━━ Reading passage

Search code examples
pythongoogle-cloud-platformgoogle-cloud-storageapache-beamdataflow

Apache Beam Python gscio upload method has @retry.no_retries implemented causes data loss?


I have a Python Apache Beam streaming pipeline running in Dataflow. It's reading from PubSub and writing to GCS. Sometimes I get errors like "Error in _start_upload while inserting file ...", which comes from:

File "/usr/local/lib/python3.8/site-packages/apitools/base/py/base_api.py", line 603, in __ProcessHttpResponse raise exceptions.HttpError.FromResponse( RuntimeError: apitools.base.py.exceptions.HttpError: HttpError accessing <https://www.googleapis.com/resumable/upload/storage/v1/b/<bucke-name>/o?alt=json&name=tmp%2F.tempaf83360e-673f-4f9a-b15a-5be45081c335%2F3919075269125806430_9535790f-f57d-430f-9631-f121966e5ca4&uploadType=resumable&upload_id=<id>>: response: <{'content-type': 'text/plain; charset=utf-8', 'x-guploader-uploadid': '<id>', 'content-length': '0', 'date': 'Thu, 10 Jun 2021 14:58:51 GMT', 'server': 'UploadServer', 'status': '503'}>, content <> [while running 'Write to GCS/ParDo(_WriteShardedRecordsFn)-ptransform-50705'] passed through: ==> dist_proc/dax/workflow/worker/fnapi_service.cc:631

The underlying issue seems to be that there is no retry logic applied in method _start_upload here, and when there is an HttpError (503 in this case), it's not handled:

# TODO(silviuc): Refactor so that retry logic can be applied.
 # There is retry logic in the underlying transfer library but we should make
 # it more explicit so we can control the retry parameters.

━━━━

◆ Problem statement
According to the forum thread on the Apache Beam upload error, from which service does the streaming pipeline read?

━━ Dataset extract

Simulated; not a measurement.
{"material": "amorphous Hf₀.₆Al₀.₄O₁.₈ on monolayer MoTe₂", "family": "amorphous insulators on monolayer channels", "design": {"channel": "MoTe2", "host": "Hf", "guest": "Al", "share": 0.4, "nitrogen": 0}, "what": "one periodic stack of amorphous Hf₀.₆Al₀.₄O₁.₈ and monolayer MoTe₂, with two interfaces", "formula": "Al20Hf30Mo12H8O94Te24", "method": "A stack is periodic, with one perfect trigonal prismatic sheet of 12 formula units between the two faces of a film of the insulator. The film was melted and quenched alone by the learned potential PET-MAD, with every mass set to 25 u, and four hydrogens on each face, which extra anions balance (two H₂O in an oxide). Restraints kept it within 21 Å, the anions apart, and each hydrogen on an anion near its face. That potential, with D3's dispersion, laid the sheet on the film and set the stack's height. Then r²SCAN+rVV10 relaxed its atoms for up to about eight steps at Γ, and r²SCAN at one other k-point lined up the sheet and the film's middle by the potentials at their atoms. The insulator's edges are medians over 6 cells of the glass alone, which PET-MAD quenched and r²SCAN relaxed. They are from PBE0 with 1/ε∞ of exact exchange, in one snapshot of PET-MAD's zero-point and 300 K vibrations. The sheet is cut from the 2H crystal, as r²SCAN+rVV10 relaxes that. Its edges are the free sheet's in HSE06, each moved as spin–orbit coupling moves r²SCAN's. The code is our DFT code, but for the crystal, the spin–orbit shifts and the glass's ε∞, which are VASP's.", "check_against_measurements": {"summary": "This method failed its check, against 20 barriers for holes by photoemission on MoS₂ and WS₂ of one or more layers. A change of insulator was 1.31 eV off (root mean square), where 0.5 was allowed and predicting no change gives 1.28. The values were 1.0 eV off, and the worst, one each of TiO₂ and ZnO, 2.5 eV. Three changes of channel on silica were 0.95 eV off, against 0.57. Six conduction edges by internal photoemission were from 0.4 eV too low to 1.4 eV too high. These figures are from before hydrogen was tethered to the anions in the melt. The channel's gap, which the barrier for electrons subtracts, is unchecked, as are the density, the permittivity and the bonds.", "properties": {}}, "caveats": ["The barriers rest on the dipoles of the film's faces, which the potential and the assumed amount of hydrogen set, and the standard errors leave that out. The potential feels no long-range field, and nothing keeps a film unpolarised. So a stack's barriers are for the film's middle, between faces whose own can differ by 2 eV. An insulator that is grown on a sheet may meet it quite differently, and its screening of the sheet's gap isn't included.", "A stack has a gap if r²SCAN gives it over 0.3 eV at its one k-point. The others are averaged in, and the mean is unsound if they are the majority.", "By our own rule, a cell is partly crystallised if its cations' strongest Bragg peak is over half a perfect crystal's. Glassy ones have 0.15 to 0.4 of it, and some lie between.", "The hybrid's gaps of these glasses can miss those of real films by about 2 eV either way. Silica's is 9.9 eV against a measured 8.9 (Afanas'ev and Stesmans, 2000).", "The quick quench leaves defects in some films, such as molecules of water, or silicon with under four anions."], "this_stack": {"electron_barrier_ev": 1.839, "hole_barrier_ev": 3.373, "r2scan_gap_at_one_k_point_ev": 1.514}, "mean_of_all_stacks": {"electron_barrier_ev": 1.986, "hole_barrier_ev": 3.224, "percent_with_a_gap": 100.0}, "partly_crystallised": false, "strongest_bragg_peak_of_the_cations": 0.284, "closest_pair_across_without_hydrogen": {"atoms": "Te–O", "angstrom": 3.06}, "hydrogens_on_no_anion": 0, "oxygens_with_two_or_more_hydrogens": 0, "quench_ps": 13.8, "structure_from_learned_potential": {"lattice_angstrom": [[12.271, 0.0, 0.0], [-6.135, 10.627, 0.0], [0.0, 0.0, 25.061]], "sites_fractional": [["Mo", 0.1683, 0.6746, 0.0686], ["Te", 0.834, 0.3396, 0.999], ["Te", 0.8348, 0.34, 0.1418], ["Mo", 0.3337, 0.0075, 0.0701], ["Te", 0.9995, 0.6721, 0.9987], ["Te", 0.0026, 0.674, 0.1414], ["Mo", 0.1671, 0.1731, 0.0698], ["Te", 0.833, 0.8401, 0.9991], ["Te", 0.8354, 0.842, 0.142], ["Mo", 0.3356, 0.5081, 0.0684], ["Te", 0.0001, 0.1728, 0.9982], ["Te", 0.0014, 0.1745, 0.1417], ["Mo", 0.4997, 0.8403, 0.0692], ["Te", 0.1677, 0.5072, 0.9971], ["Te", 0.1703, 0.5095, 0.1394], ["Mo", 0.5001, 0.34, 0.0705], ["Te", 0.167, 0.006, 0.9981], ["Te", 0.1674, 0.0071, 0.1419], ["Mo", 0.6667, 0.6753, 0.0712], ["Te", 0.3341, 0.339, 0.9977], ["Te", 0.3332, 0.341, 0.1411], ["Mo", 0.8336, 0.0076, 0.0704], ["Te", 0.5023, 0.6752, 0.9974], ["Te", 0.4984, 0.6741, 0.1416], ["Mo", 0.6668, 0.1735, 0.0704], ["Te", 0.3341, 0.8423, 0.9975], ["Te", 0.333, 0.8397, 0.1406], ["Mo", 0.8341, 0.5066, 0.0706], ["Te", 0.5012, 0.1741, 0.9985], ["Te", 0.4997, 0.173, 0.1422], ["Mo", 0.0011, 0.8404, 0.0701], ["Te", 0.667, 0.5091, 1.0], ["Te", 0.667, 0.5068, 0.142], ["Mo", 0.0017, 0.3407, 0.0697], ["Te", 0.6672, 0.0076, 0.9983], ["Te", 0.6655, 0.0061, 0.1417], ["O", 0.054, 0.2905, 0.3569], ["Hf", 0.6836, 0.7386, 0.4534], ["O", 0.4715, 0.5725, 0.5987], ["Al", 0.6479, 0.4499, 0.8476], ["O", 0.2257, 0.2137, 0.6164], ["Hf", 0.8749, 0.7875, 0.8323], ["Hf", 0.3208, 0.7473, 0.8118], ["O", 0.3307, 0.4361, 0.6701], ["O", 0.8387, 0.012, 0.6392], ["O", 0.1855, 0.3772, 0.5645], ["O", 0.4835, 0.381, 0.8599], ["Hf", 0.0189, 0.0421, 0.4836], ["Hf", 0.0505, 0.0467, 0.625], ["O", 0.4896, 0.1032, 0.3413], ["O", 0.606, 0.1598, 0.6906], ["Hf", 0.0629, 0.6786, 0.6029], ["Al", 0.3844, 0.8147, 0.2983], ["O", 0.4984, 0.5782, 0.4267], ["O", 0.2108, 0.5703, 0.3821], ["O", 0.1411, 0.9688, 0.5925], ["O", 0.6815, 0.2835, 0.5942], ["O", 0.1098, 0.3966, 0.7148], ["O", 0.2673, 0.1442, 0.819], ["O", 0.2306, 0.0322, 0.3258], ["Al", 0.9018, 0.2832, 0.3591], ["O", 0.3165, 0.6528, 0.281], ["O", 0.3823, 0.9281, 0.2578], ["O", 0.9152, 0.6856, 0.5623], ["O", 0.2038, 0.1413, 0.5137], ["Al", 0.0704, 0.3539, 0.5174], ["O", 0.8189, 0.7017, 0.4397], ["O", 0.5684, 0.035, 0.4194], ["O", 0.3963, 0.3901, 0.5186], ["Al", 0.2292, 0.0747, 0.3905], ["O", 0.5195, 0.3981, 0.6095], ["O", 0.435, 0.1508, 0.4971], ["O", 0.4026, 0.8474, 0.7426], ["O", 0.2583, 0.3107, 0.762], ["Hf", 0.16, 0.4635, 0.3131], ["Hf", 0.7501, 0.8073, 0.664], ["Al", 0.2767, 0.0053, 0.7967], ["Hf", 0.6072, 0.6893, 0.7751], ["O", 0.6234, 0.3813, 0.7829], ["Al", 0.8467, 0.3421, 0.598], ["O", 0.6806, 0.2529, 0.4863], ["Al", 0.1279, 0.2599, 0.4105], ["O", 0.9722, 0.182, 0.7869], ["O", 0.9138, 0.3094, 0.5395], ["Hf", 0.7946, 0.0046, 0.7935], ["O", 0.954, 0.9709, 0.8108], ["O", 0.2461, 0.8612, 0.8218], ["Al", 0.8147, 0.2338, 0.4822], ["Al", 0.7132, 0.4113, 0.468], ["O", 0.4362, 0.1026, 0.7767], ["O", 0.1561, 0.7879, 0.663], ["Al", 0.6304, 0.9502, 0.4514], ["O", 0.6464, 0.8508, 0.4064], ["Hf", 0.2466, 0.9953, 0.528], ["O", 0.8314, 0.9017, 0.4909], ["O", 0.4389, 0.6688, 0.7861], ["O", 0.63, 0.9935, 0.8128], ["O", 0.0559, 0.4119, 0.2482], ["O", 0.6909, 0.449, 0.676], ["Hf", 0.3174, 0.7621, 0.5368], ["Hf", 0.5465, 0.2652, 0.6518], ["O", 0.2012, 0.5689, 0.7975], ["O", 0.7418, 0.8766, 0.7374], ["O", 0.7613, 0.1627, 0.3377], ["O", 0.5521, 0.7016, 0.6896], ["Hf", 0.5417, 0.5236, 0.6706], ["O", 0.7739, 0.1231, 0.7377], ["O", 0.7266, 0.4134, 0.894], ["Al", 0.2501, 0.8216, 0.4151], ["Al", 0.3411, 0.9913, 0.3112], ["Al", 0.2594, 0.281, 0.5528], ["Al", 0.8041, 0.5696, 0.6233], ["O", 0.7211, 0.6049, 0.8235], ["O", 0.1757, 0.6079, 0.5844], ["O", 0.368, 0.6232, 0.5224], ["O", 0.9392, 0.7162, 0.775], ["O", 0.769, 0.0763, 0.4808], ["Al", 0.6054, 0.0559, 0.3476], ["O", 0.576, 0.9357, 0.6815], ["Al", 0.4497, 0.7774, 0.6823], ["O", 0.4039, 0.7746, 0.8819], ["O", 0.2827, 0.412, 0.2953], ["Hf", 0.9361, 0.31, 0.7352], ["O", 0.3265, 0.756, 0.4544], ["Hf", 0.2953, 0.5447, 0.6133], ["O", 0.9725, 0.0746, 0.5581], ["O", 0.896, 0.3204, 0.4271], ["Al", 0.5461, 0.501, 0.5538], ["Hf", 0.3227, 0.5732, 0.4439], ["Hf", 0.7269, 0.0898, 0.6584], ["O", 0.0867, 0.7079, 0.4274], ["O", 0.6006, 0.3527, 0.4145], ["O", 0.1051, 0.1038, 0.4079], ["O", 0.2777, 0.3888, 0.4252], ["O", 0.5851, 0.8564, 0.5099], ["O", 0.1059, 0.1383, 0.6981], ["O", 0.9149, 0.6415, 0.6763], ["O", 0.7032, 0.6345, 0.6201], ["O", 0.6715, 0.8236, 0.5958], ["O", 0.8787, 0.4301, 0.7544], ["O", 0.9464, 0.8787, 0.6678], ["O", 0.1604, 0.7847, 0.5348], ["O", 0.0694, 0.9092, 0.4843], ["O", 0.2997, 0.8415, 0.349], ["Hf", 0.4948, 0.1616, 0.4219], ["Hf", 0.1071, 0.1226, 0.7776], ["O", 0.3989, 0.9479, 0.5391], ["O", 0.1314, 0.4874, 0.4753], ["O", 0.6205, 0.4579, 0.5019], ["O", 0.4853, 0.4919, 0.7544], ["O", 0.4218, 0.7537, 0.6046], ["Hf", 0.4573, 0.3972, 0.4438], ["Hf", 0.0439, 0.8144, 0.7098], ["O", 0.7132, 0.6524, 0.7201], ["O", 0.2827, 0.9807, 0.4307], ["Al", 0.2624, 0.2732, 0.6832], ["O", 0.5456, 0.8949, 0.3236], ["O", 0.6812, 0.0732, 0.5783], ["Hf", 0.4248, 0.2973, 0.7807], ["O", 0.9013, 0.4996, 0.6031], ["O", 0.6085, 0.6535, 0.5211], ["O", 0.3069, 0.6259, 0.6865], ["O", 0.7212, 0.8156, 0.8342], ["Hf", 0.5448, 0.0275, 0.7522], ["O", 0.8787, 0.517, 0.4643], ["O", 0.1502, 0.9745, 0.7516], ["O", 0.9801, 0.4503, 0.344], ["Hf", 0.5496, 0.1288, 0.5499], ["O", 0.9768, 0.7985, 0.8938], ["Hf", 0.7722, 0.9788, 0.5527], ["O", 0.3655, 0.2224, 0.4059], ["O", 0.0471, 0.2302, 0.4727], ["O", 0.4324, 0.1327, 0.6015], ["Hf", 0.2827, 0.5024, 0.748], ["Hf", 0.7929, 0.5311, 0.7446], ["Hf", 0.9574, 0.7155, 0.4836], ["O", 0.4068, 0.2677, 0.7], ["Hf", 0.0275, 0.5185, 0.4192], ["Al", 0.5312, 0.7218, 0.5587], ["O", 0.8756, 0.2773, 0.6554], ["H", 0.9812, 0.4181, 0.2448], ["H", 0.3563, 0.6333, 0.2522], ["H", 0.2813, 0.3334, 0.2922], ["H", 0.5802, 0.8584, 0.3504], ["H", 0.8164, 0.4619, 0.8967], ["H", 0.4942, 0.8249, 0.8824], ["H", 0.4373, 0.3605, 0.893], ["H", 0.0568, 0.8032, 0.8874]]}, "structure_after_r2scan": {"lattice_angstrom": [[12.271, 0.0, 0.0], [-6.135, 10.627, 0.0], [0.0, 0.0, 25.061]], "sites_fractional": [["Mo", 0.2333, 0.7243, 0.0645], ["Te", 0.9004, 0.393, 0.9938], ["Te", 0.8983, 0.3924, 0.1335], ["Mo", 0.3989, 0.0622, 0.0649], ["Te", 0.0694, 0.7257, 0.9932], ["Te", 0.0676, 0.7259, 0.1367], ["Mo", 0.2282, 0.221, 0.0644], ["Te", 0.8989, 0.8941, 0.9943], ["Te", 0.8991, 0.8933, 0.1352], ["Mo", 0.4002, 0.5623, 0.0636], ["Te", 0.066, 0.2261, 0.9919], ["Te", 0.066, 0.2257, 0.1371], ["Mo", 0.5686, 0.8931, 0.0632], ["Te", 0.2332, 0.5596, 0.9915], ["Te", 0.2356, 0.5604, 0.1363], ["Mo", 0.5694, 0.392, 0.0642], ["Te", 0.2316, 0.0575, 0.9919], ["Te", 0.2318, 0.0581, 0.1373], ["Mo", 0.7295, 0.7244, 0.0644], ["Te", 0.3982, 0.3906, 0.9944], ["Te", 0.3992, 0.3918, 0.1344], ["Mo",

━━━━

◆ Response to this task
PubSub